The article suggests that "Meanwhile, the private sector was reducing its numbers of data centers." and attributes this to the Chief Performance Officer Jeff Zients? If the private sector is reducing their number of data center's it will come as some surprise to companies like Apple which just built a one billion dollar ($1,000,000,000) data center in North Carolina. And to Google? Similar expansion of data centers world wide has been reported in the last year.

Fri, Jul 29, 2011

If the 'data center' is space rented from another federal agency, exactly where is the savings to the taxpayer? Landlord still has to keep the power, water, and fire protection up and running.

Thu, Jul 21, 2011

I can't wait for the bean counters to try and shutdown my computer room - er, excuse me, "data center". Telling the science teams to access their multi-terabyte data sets over the internet to a "cloud" will be real fun.

Thu, Jul 21, 2011

I listened to one of these out-sourced cloud presentations. Reminds me of the 1990's presentations from contractors for an out-sourced data center. Once you add in the add-ins that you need for availablity, integrity and security, I don't see anyone saving money. Just moving it from the federal space to the contractor arena with less over-sight. But I guess if you remove half the FISMA security controls and don't tell anyone, you would save money. Then when the latest security exploits hit you will see an article saying you must have this new security app to protect you.

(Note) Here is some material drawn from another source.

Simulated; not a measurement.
{"formula": "RbPt4O8", "space_group": "R-3m", "property": "orbital make-up of the electronic states", "method": {"name": "r²SCAN, with Löwdin's projections of the states", "program": "our DFT code", "known_error": "In our tests on 61 crystals, our DFT code and VASP agreed within 0.05 eV on a centre and 1 point on a share nine times in ten, but another choice of orbitals often changes a share by 10 to 60% of itself, and typically moves a centre by 0.1 eV, or by 0.3 for an early metal's d and 0.7 for a metal's p."}, "notes": ["Our DFT code projects the states on free atoms' orbitals, made orthogonal by Löwdin's method, and our own script averages over energy, so counts and shares are approximate.", "A shell's centre is the mean energy of the middle 80% of its filled states, over all its element's atoms, and its marks are the means around their 10% and 90% points. Its count includes its share of the bonds, so a formally empty shell has one too.", "What a shell has below the lowest energy that is counted, as in the 2s bands of N, O and F, is left out, so its count can be short.", "Energies are from the Fermi level, and states are counted down to −12 eV, or −17 for Rb 4p. A shell may have gaps between its marks, so its centre is a mean and needn't be a level. Weight in a distant band can pull a mark far out, and the centre too.", "Densities of states are of both spins, and are converged to about 5%, except beside narrow peaks and in dips. Those at the Fermi level are averaged over about 0.1 eV, so beside a steep edge they take in its tail.", "The empty d shell of Rb isn't projected on, though those of Ca, Sr and Ba are. So the other atoms' figures take in part of that weight, and can read up to about a fifth higher than they would beside one of those three.", "The rest of the states lies in shells that aren't named, such as most elements' outer s, or in no orbital, as between the atoms. Most metals' empty p shells aren't projected on, so their neighbours' counts and shares take in part of that weight.", "These states are calculated without spin–orbit coupling, which would split Pt 5d and Rb 4p.", "The remaining notes are on the crystal's structure and ground state.", "Without a U, r²SCAN can turn an insulating oxide or halide with moments into a metal.", "r²SCAN can give a metal moments that are too large, or that the real one lacks, and can choose the wrong order."], "caution": "The crystal's structure or ground state is in some doubt; see the notes after the results.", "structure": {"cell": {"a": 6.31, "c": 19.77}, "sites": [["Rb", "3a", 0, 0, 0], ["Pt", "3b", 0, 0, 0.5], ["Pt", "9d", 0.5, 0, 0.5], ["O", "6c", 0, 0, 0.2124], ["O", "18h", 0.1693, 0.8307, 0.118]], "relaxed_in": "r²SCAN", "starting_structure": "a calculated one from the Alexandria database"}, "values": {"filled_shells": {"Rb 4p": {"electrons_per_atom": 6.0, "centre_eV": -11.81, "lower_mark_eV": -11.9, "upper_mark_eV": -11.7}, "Pt 5d": {"electrons_per_atom": 7.8, "centre_eV": -5.25, "lower_mark_eV": -8.8, "upper_mark_eV": -2.6}, "O 2p": {"electrons_per_atom": 4.8, "centre_eV": -6.0, "lower_mark_eV": -8.8, "upper_mark_eV": -2.8}}, "states_at_the_fermi_level_per_eV_per_atom": 0.54, "mean_states_per_eV_per_atom_in_ranges_from_the_fermi_level": {"−1.5 to 0 eV": 0.056, "−0.3 to 0 eV": 0.28, "0 to 0.3 eV": 0.61, "0 to 1.5 eV": 0.69}, "shares_at_the_fermi_level_percent": {"Pt 5d": 52, "O 2p": 39, "the rest": 9}, "states_at_the_fermi_level_per_eV_per_atom_of_its_element": {"Pt 5d": 0.91, "O 2p": 0.34}}, "ground_state": {"method": "r²SCAN", "program": "our DFT code", "energy_above_hull_meV_per_atom": 62, "magnetic_order": "ferromagnetic", "kind_of_order_is_decided_in_this_method": false}, "notes_on_the_results": {"notes": ["Within 1.5 eV of the Fermi level the density of states, per eV and atom and averaged over about 0.1 eV, is highest (1.18) at +0.40 eV. It stays above half of that from +0.18 to +0.58 eV. Unaveraged, it is under 0.002, as in a gap or a very light band, from about −1.89 to −0.19 eV.", "The remaining notes are on the crystal's structure and ground state.", "The magnetic order is undecided, since the lowest states are too close to rank with confidence.", "The ground state's Fermi level lies about 0.1 eV above a gap of about 1.8 eV, with 1 electron between them for every 13 atoms."]}, "run_times": {"this_property": ["Our DFT code, r²SCAN single point with density of states (13 atoms, 7×7×7 k-mesh, 13×13×13 k-mesh for the density of states, spin-polarised): 62 s on 16 vCPUs (Intel Xeon)."]}}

The contractor will have a freshly inked contract for you to sign for another 10 million, even though it was one of the security controls that was supposed to be in the system in the first place. In the 1980's we called them belt-way bandits. Now, I think this is nothing more crony capitalism in-disguise another political pay-off.

Thu, Jul 21, 2011 Joe

Why are the DOD data center locations and addresses not shown. WEhat are they afraid of?